The hon. Member for Oxford, East shakes his head, but major amounts of public money have been allocated for the revitalisation of British industries. We all hope that they will have the effect we intend.
The hon. Member for Northfield spoke about company car taxation and urged us to hit the perks rather than continue with the present regime. Again, that is a matter for my right hon. Friend's judgment in the Budget, but what the hon. Gentleman said will have been noted.
The hon. Member for Bradford, South spoke about capital allowances, which he said should have been raised to 100 per cent. He will be aware that, in the statement, tax incentives for investment included an increase in capital allowances in the first year to 40 per cent. for 12 months for most plant and machinery. The Chancellor spelt out very clearly why the Government retain the view that they have held for some years, that they do not wish, by reintroducing capital allowances, to introduce artificialities into the spending and investment decisions that people make. It is far better to keep down the overall burden of taxation and, in a more perfect market, enable people to take decisions about the allocation of capital and investment which will earn sufficient return and promote profitability.

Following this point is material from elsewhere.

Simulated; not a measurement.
{"formula": "C17H12BrFN2O2", "space_group": "P-1", "property": "effective masses", "method": {"name": "r²SCAN+rVV10 without spin–orbit coupling or phonons, as the bare bands' conductivity masses, averaged over each edge's carriers at 300 K", "program": "The DFT code and BoltzTraP2 26.3.1"}, "notes": ["A carrier's mass is the harmonic mean over directions.", "The distance to the next band is the least at one k-point, among the states within 0.1 eV of the edge.", "Values are capped at 50 mₑ. A heavier mass is only rough, and the interpolation's noise can make it far too light.", "Coordinates of k are in the reciprocal axes of the conventional cell.", "The remaining notes are on the crystal's structure and ground state.", "In a crystal of molecules, the gap in r²SCAN+rVV10 was typically 35 to 45% narrower than by G₀W₀ in our tests."], "caution": "The crystal's structure or ground state is in some doubt; see the notes after the results.", "structure": {"cell": {"a": 4.788, "b": 11.176, "c": 14.373, "alpha": 81.59, "beta": 81.38, "gamma": 75.04}, "sites": [["C", "2i", 0.0316, 0.1026, 0.1886], ["C", "2i", 0.0459, 0.2145, 0.3934], ["C", "2i", 0.0183, 0.2229, 0.1436], ["C", "2i", 0.1311, 0.7331, 0.935], ["C", "2i", 0.1076, 0.9738, 0.8459], ["C", "2i", 0.1923, 0.0577, 0.2743], ["C", "2i", 0.1695, 0.3406, 0.7311], ["C", "2i", 0.1773, 0.7699, 0.5231], ["C", "2i", 0.1817, 0.4504, 0.7626], ["C", "2i", 0.191, 0.9418, 0.5869], ["C", "2i", 0.2288, 0.672, 0.4728], ["C", "2i", 0.2637, 0.8121, 0.9689], ["C", "2i", 0.255, 0.932, 0.9252], ["C", "2i", 0.3609, 0.2978, 0.654], ["C", "2i", 0.3789, 0.519, 0.72], ["C", "2i", 0.4324, 0.5245, 0.3572], ["C", "2i", 0.4357, 0.6354, 0.3921], ["H", "2i", 0.0085, 0.2915, 0.7665], ["H", "2i", 0.139, 0.64, 0.9703], ["H", "2i", 0.0875, 0.6096, 0.4998], ["H", "2i", 0.1005, 0.0672, 0.811], ["H", "2i", 0.1282, 0.2825, 0.1698], ["H", "2i", 0.2428, 0.9562, 0.288], ["H", "2i", 0.2785, 0.4709, 0.3909], ["H", "2i", 0.3948, 0.0879, 0.2648], ["H", "2i", 0.3445, 0.2128, 0.6304], ["H", "2i", 0.3585, 0.993, 0.9522], ["H", "2i", 0.3856, 0.604, 0.7464], ["H", "2i", 0.4736, 0.8908, 0.4685], ["O", "2i", 0.2161, 0.278, 0.3594], ["O", "2i", 0.2607, 0.0348, 0.6022], ["N", "2i", 0.0244, 0.108, 0.3589], ["N", "2i", 0.3041, 0.8701, 0.5149], ["Br", "2i", 0.4552, 0.7553, 0.0796], ["F", "2i", -0.006, 0.4912, 0.8374]], "relaxed_in": "r²SCAN+rVV10", "starting_structure": "a measured one from the Crystallography Open Database"}, "values": {"electron_mass_mₑ": 4.1, "electron_masses_by_direction_mₑ": {"at 19° from a": 2.2, "at 20° from the normal to the ac plane": 3.7, "normal to the ab plane": "over 50"}, "electron_density_of_states_mass_mₑ": 3.7, "effective_density_of_conduction_states_at_300_K_per_cm3": 1.8e+20, "conduction_bottom_at": "Γ", "distance_to_the_next_conduction_band_eV": 0.03, "hole_mass_mₑ": 3.2, "hole_masses_by_direction_mₑ": {"at 12° from [1−10]": 1.3, "at 22° from a": 6.0, "normal to the ab plane": "over 50"}, "hole_density_of_states_mass_mₑ": 3.8, "effective_density_of_valence_states_at_300_K_per_cm3": 1.9e+20, "valence_top_at": "zone-boundary point k = (0.5, 0, 0)", "distance_to_the_next_valence_band_eV": 0.15}, "ground_state": {"method": "r²SCAN+rVV10", "program": "dft", "energy_above_hull_meV_per_atom": 270, "magnetic_order": "none"}, "notes_on_the_results": {"notes": ["Electrons, whose edge lies at Γ: 2.16 mₑ at 19° from a, 3.71 at 20° from the normal to the ac plane and 190 normal to the ab plane, with a harmonic mean of 4.07. Their density-of-states mass, with all bands and valleys, is 3.71 mₑ. At the edge's own wavevector, the next band lies 0.26 eV higher. Among the states within 0.1 eV of the edge, that vertical distance falls to about 0.03 eV.", "Holes, whose edge lies at the zone-boundary point k = (0.5, 0, 0): 1.32 mₑ at 12° from [1−10], 5.97 at 22° from a and 490 normal to the ab plane, with a harmonic mean of 3.23. Their density-of-states mass, with all bands and valleys, is 3.79 mₑ. At the edge's own wavevector, the next band lies 0.32 eV lower. Among the states within 0.1 eV of the edge, that vertical distance falls to about 0.15 eV.", "The remaining notes are on the crystal's structure and ground state.", "Its volume ends 6% smaller and its cell's a ends 7% shorter than in the measured structure from which it began. The calculation leaves out thermal and zero-point expansion."], "on_the_method": {"known_error": "We have no test on crystals of molecules or on bands as narrow as its electrons' and holes', whose masses depend strongly on the functional, and whose real carriers often hop as small polarons."}}, "run_times": {"this_property": ["r²SCAN+rVV10 single point with band energies, 5 runs (70 atoms, 16 k-points): from 23 s (bands at 42 k-points) to 78 s (bands at 320 k-points) on 16 vCPUs, summing to 3.8 min.", "BoltzTraP2, band interpolation and Boltzmann transport (70 atoms, 4 bands, 419 irreducible k-points): 5 s on 4 vCPUs (Intel Xeon).", "Together these used 61 vCPU-minutes."]}}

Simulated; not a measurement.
{"material": "amorphous SiO₂/largely crystalline HfO₂ with an oxide layer of 75% La and 25% Lu", "family": "dipole layers between amorphous silica and largely crystalline hafnia", "design": {"dopant": "Lu", "codopant": "La", "share": 75}, "added_cations_1e14_per_cm2": {"La": 5.44, "Lu": 1.81}, "method": "Learned potentials made this structure. NEP89 quenched the two films, and PET-MAD relaxed them, and then, with every mass set to 25 u, melted the middle of the stack at 5000 K, held it at 3200 K for 4.5 ps, cooled it to 1400 K in 9 ps and then to 100 K, and relaxed it. r²SCAN at 500 eV (PAW, Γ point, dipole correction) then relaxed it for up to 12 steps, towards 0.12 eV/Å. Atoms tagged 0 stayed where the potentials put them, and those tagged 2 moved as one body. The undoped stacks' and crystalline oxides' values were calculated beforehand in the DFT code, with the same PAW files. A threshold shift is the vacuum step of a blank, which is the same stack with a layer of HfO₂, less this stack's.", "check_against_measurements": "This method missed its check: for six elements, differences between mean shifts were 0.32 V off, where 0.25 was allowed and predicting no change gives 0.44. That supports a large change's direction, and not its size. The other quantities are unchecked. No measured shift was compared for Lu.", "limits": "There is no silicon channel, gate metal or fixed charge, and the layer was put at the interface by hand. The potentials have no explicit long-range electrostatics. PET-MAD's energies favour large dipoles more than r²SCAN's do, so it probably exaggerates differences between layers. The slab's free faces can set its gap. The melt's height is fixed by an assumed volume for each oxide, which the added thickness mostly repeats.", "note": "This is one small glass. Its step scatters from glass to glass by 0.6 to 1.2 V, depending on the layer, so only the mean of many is a prediction. A state's shares are as the DFT code divides it among the atoms, and another division would give other shares.", "zero_of_the_shifts": "The blank only adds HfO₂ to HfO₂, which should shift nothing, yet its vacuum step lies 0.26 ± 0.05 V from that of the stack with no layer, for an unknown cause. So the zero of these shifts is unsure by about that much, and those from the blank were mostly more negative than the measured ones.", "threshold_shift_of_all_cells_V": {"mean": -0.518, "standard_error": 0.065, "cells": 128, "mean_from_the_stack_with_no_layer": -0.254}, "r2SCAN": {"vacuum_step_hafnia_less_silica_eV": -1.037, "slab_gap_eV": 4.542, "highest_filled_state_shares": {"O": 0.95, "Si": 0.0, "Hf": 0.05, "La": 0.0, "Lu": 0.0}, "lowest_empty_state_shares": {"O": 0.39, "Si": 0.0, "Hf": 0.59, "La": 0.01, "Lu": 0.0}, "threshold_shift_V": 0.021, "largest_force_left_eV_per_angstrom": 0.234, "dopants": {"La": {"effective_coordination_number": 5.19, "oxygen_bond_angstrom": 2.425, "share_of_its_oxygens_on_Si": 0.54, "share_of_its_oxygens_on_Hf": 0.57}, "Lu": {"effective_coordination_number": 4.49, "oxygen_bond_angstrom": 2.144, "share_of_its_oxygens_on_Si": 0.78, "share_of_its_oxygens_on_Hf": 0.33}}, "Si_O_Si_bridges": 39, "oxygens_on_one_Si": 18, "O_O_bonds": 0}, "structure_from_the_learned_potentials": {"cell_angstrom": [10.5, 10.5, 30.0], "elements": "O Si O O O Si Si Si Si O O Si O O O O Si O O O O O O Si O Si O O O O O Si O O O O Si O O Si O O Si O Si Si O O O Si Si Si Si O Si Si O Si O O O Si Si O O O O O O O O O O Hf O O O Hf Hf Hf O O O Hf O O O O Hf Hf Hf Hf O Hf Hf O O O O O Hf Hf O O O Hf Hf Hf O O O O O O O Hf O O O O O O O Hf O O Hf Hf Hf O O Hf O O O O Hf O O O O O O Hf O O La Lu La La O O O O O O La O Lu O O O La La", "tags": "10011101111111000001100011010111011110101011100001010001110100000111000122221112212121111111212211222121222122221112111221121212211122112211221211111111111111111111", "positions_angstrom": [[3.391, 4.702, 13.264], [4.524, 10.298, 6.083], [1.972, 4.996, 6.629], [3.207, 8.483, 11.847], [4.246, 2.683, 10.501], [7.67, 4.57, 12.729], [3.104, 3.962, 7.199], [1.859, 4.377, 12.592], [4.24, 8.324, 13.09], [1.007, 8.638, 10.378], [10.265, 7.875, 13.288], [8.49, 2.242, 14.778], [1.638, 0.047, 12.191], [9.548, 2.091, 11.4], [4.598, 0.019, 7.721], [3.506, 0.895, 5.42], [0.924, 6.164, 7.094], [7.426, 4.479, 6.476], [9.435, 8.549, 8.793], [2.133, 4.146, 11.026], [5.505, 9.278, 12.951], [1.912, 10.171, 7.025], [0.801, 6.593, 8.664], [9.848, 1.529, 6.427], [9.37, 8.008, 17.48], [9.987, 6.554, 12.424], [3.828, 8.836, 5.859], [3.006, 7.042, 19.736], [4.62, 3.964, 6.532], [4.516, 0.978, 14.181], [4.5, 5.262, 10.93], [10.5, 7.637, 9.625], [3.237, 8.404, 8.378], [7.363, 2.259, 9.874], [8.584, 5.891, 12.988], [1.301, 3.182, 13.515], [2.138, 9.49, 11.113], [7.57, 10.186, 7.676], [8.422, 3.483, 13.674], [2.565, 8.672, 6.903], [6.978, 1.876, 15.122], [9.697, 3.078, 6.834], [8.22, 1.334, 10.935], [4.864, 6.794, 13.129], [4.733, 5.332, 12.5], [2.15, 1.126, 6.303], [9.974, 0.565, 7.74], [9.91, 5.659, 6.71], [6.497, 2.114, 7.063], [3.576, 4.082, 10.191], [7.138, 0.727, 6.493], [9.12, 6.61, 18.286], [8.919, 4.444, 7.182], [8.658, 4.427, 8.801], [4.135, 9.626, 9.006], [7.386, 3.861, 9.639], [5.351, 9.55, 10.01], [6.778, 5.5, 17.272], [6.092, 4.233, 8.678], [2.976, 10.356, 9.989], [2.488, 2.455, 7.199], [8.942, 10.105, 8.559], [6.124, 3.7, 7.135], [1.508, 7.546, 6.42], [8.492, 1.073, 5.648], [7.51, 4.478, 11.128], [8.69, 0.044, 10.081], [0.766, 5.568, 12.797], [3.309, 4.565, 8.664], [6.03, 0.002, 5.547], [0.724, 1.404, 5.57], [9.55, 2.613, 15.965], [3.544, 2.838, 22.762], [5.294, 3.955, 23.043], [0.047, 5.365, 22.561], [5.287, 5.326, 24.512], [5.39, 6.574, 20.299], [6.854, 0.076, 20.365], [7.469, 9.094, 17.012], [7.046, 1.372, 24.153], [7.044, 0.115, 22.571], [5.131, 1.365, 20.499], [1.793, 0.076, 24.525], [10.118, 8.173, 15.239], [7.041, 8.089, 22.754], [6.546, 9.288, 18.819], [0.702, 9.717, 15.784], [5.996, 4.864, 16.037], [2.641, 2.814, 17.929], [4.852, 8.067, 19.019], [5.615, 2.742, 19.112], [3.452, 0.218, 20.44], [3.532, 5.366, 22.562], [10.451, 0.764, 16.808], [8.797, 3.954, 23.046], [8.79, 5.328, 24.513], [5.148, 9.313, 20.889], [3.588, 9.702, 18.737], [8.799, 0.076, 24.523], [5.294, 0.076, 24.526], [5.291, 9.206, 23.053], [3.66, 5.321, 20.449], [3.541, 0.114, 22.569], [1.69, 9.616, 20.861], [0.046, 2.839, 22.764], [3.537, 6.617, 24.147], [1.794, 3.956, 23.05], [10.492, 0.297, 20.433], [0.046, 0.116, 22.565], [0.04, 8.09, 22.757], [5.298, 2.519, 24.573], [1.786, 7.769, 24.576], [10.494, 6.026, 18.896], [4.602, 2.062, 17.449], [0.39, 10.327, 18.512], [3.545, 1.369, 24.153], [7.2, 0.903, 12.13], [8.756, 4.326, 20.854], [6.685, 4.522, 18.602], [1.797, 2.518, 24.58], [5.292, 7.766, 24.575], [1.856, 4.298, 20.875], [10.181, 2.154, 20.123], [7.039, 6.619, 24.142], [2.472, 1.686, 19.577], [7.037, 5.365, 22.557], [7.066, 5.415, 20.494], [8.792, 9.207, 23.049], [0.046, 1.368, 24.153], [1.883, 1.529, 16.523], [8.079, 6.803, 19.488], [0.099, 4.076, 19.972], [7.048, 2.84, 22.759], [8.787, 7.769, 24.574], [8.562, 0.172, 16.961], [3.88, 4.188, 18.835], [1.79, 9.207, 23.05], [3.539, 8.089, 22.763], [2.859, 4.22, 16.189], [3.516, 7.799, 17.279], [1.791, 5.327, 24.524], [8.795, 2.519, 24.58], [8.767, 9.837, 20.797], [0.04, 6.621, 24.147], [9.817, 6.777, 10.834], [0.789, 6.721, 15.939], [0.57, 4.448, 15.842], [0.303, 1.442, 12.828], [3.961, 6.339, 15.757], [3.606, 10.188, 16.061], [3.473, 8.377, 14.514], [8.155, 8.643, 15.094], [6.042, 4.545, 13.145], [7.25, 1.64, 19.23], [0.777, 3.635, 18.091], [6.097, 6.996, 17.475], [4.897, 0.748, 11.513], [8.426, 5.648, 17.106], [6.897, 10.333, 14.166], [9.209, 0.905, 14.151], [5.429, 4.065, 20.898], [5.873, 9.72, 16.022], [1.463, 8.121, 18.479], [4.835, 2.925, 15.122]]}, "structure_after_r2SCAN": {"cell_angstrom": [10.5, 10.5, 30.0], "elements": "O Si O O O Si Si Si Si O O Si O O O O Si O O O O O O Si O Si O O O O O Si O O O O Si O O Si O O Si O Si Si O O O Si Si Si Si O Si Si O Si O O O Si Si O O O O O O O O O O Hf O O O Hf Hf Hf O O O Hf O O O O Hf Hf Hf Hf O Hf Hf O O O O O Hf Hf O O O Hf Hf Hf O O O O O O O Hf O O O O O O O Hf O O Hf Hf Hf O O Hf O O O O Hf O O O O O O Hf O O La Lu La La O O O O O O La O Lu O O O La La", "tags": "10011101111111000001100011010111011110101011100001010001110100000111000122221112212121111111212211222121222122221112111221121212211122112211221211111111111111111111", "positions_angstrom": [[3.32, 5.324, 13.251], [4.524, 10.298, 6.083], [1.972, 4.996, 6.629], [2.963, 8.71, 11.779], [4.157, 3.094, 10.782], [7.557, 5.045, 12.648], [3.104, 3.962, 7.199], [1.785, 4.928, 12.618], [3.94, 8.845, 13.058], [1.05, 8.891, 10.102], [10.007, 8.412, 13.28], [8.114, 2.708, 14.674], [1.452, 0.362, 11.958], [9.62, 2.211, 11.543], [4.598, 0.019, 7.721], [3.506, 0.895, 5.42], [0.924, 6.164, 7.094], [7.426, 4.479, 6.476], [9.435, 8.549, 8.793], [2.049, 4.697, 11.042], [4.962, 10.088, 12.931], [1.912, 10.171, 7.025], [0.801, 6.593, 8.664], [9.848, 1.529, 6.427], [8.845, 8.649, 17.416], [9.922, 7.03, 12.478], [3.828, 8.836, 5.859], [2.358, 7.856, 19.774], [4.62, 3.964, 6.532], [3.303, 1.703, 14.411], [4.421, 5.721, 10.881], [10.576, 7.732, 9.583], [3.237, 8.404, 8.378], [7.354, 2.391, 10.068], [8.506, 6.328, 12.936], [1.202, 3.703, 13.458], [2.044, 9.788, 10.972], [7.57, 10.186, 7.676], [8.276, 3.932, 13.582], [2.565, 8.672, 6.903], [6.566, 2.27, 14.63], [9.697, 3.078, 6.834], [8.361, 1.42, 11.006], [4.828, 7.44, 13.03], [4.661, 5.952, 12.452], [2.15, 1.126, 6.303], [9.974, 0.565, 7.74], [9.91, 5.659, 6.71], [6.497, 2.114, 7.063], [3.507, 4.457, 10.275], [7.138, 0.727, 6.493], [8.55, 7.29, 18.254], [8.919, 4.444, 7.182], [8.658, 4.427, 8.801], [4.135, 9.626, 9.006], [7.379, 3.981, 9.672], [5.374, 9.523, 9.97], [6.245, 6.149, 17.21], [6.092, 4.233, 8.678], [3.057, 10.543, 9.898], [2.488, 2.455, 7.199], [8.942, 10.105, 8.559], [6.124, 3.7, 7.135], [1.508, 7.546, 6.42], [8.492, 1.073, 5.648], [7.466, 4.78, 11.062], [8.745, 0.186, 10.04], [0.727, 6.132, 12.964], [3.309, 4.565, 8.664], [6.03, 0.002, 5.547], [0.724, 1.404, 5.57], [8.809, 3.213, 16.056], [2.868, 3.72, 22.695], [4.618, 4.837, 22.976], [-0.628, 6.247, 22.495], [4.612, 6.208, 24.445], [4.75, 7.344, 20.207], [6.183, 0.857, 20.257], [6.825, 9.569, 16.961], [6.371, 2.254, 24.086], [6.369, 0.998, 22.504], [4.477, 2.158, 20.437], [1.117, 0.958, 24.458], [9.66, 8.681, 15.245], [6.366, 8.971, 22.687], [5.877, 10.052, 18.698], [0.286, 10.19, 15.885], [5.461, 5.458, 16.002], [2.016, 3.547, 17.798], [4.187, 8.834, 18.994], [4.951, 3.518, 19.05], [2.78, 1.02, 20.362], [2.857, 6.248, 22.495], [9.79, 1.332, 16.66], [8.122, 4.836, 22.979], [8.115, 6.211, 24.446], [4.478, 10.121, 20.807], [2.901, 10.466, 18.67], [8.124, 0.958, 24.456], [4.619, 0.959, 24.459], [4.616, 10.089, 22.986], [3.0, 6.097, 20.378], [2.865, 0.996, 22.502], [1.022, 10.453, 20.807], [-0.629, 3.721, 22.697], [2.862, 7.499, 24.08], [1.119, 4.838, 22.983], [9.811, 1.095, 20.355], [-0.63, 0.999, 22.498], [-0.635, 8.973, 22.69], [4.622, 3.401, 24.506], [1.111, 8.651, 24.51], [9.899, 6.812, 18.978], [3.991, 2.786, 17.384], [-0.376, 11.028, 18.461], [2.87, 2.252, 24.086], [7.318, 0.878, 12.125], [8.118, 5.14, 20.793], [6.073, 5.25, 18.575], [1.121, 3.401, 24.513], [4.616, 8.649, 24.508], [1.211, 5.098, 20.829], [9.536, 2.942, 20.022], [6.364, 7.502, 24.075], [1.816, 2.469, 19.483], [6.361, 6.247, 22.491], [6.432, 6.202, 20.425], [8.117, 10.089, 22.982], [-0.629, 2.25, 24.086], [1.075, 2.303, 16.464], [7.436, 7.573, 19.378], [-0.515, 4.852, 19.895], [6.373, 3.722, 22.692], [8.112, 8.651, 24.507], [7.908, 0.639, 16.642], [3.219, 4.972, 18.74], [1.114, 10.089, 22.983], [2.864, 8.972, 22.696], [2.32, 4.822, 16.041], [2.955, 8.435, 17.305], [1.115, 6.209, 24.457], [8.12, 3.402, 24.513], [8.077, 10.658, 20.748], [-0.635, 7.503, 24.08], [9.919, 7.021, 10.874], [0.202, 7.184, 15.926], [0.007, 4.922, 15.647], [0.442, 1.77, 13.055], [3.418, 6.899, 15.805], [3.004, 10.748, 16.031], [3.115, 8.825, 14.437], [7.671, 8.947, 15.036], [5.964, 5.153, 13.064], [6.58, 2.386, 19.099], [0.234, 4.507, 18.02], [5.58, 7.657, 17.355], [5.177, 1.069, 11.029], [7.895, 6.27, 17.108], [6.68, 10.623, 14.117], [9.152, 1.464, 14.328], [4.764, 4.875, 20.835], [5.365, 10.229, 15.829], [0.828, 8.889, 18.457], [4.376, 3.447, 15.021]]}, "run_times": ["melt and quench of 2 cells with the learned potential PET-MAD, 64 runs (164 atoms): 2,238 to 6,788 s each on 4 vCPUs (AMD EPYC, Intel Xeon).", "r²SCAN relaxation, 128 runs (164 atoms): 142 to 1,430 s each on 16 vCPUs (AMD EPYC, Intel Xeon).", "HSE06 single point, 4 runs (164 atoms): 454 to 847 s each on 16 vCPUs (AMD EPYC, Intel Xeon)."]}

Abolition of the car tax will have a very good stimulus upon the market. If the House does not accept my intentions in that regard, I refer to the statement of Mr. David Gent, director general of the Retail Motor Industry Federation, who said:
The motor industry and its customers can now look forward to a more certain future and an increasingly brighter 1993.
Sir Hal Miller, the chief executive of the Society of Motor Manufacturers and Traders Ltd., said:
we now look forward to leading the way out of recession.
Those are important leaders of a major industry for our country. They welcome the measure that was announced today. I am sure that it will have a beneficial impact, and I hope that the House will approve it.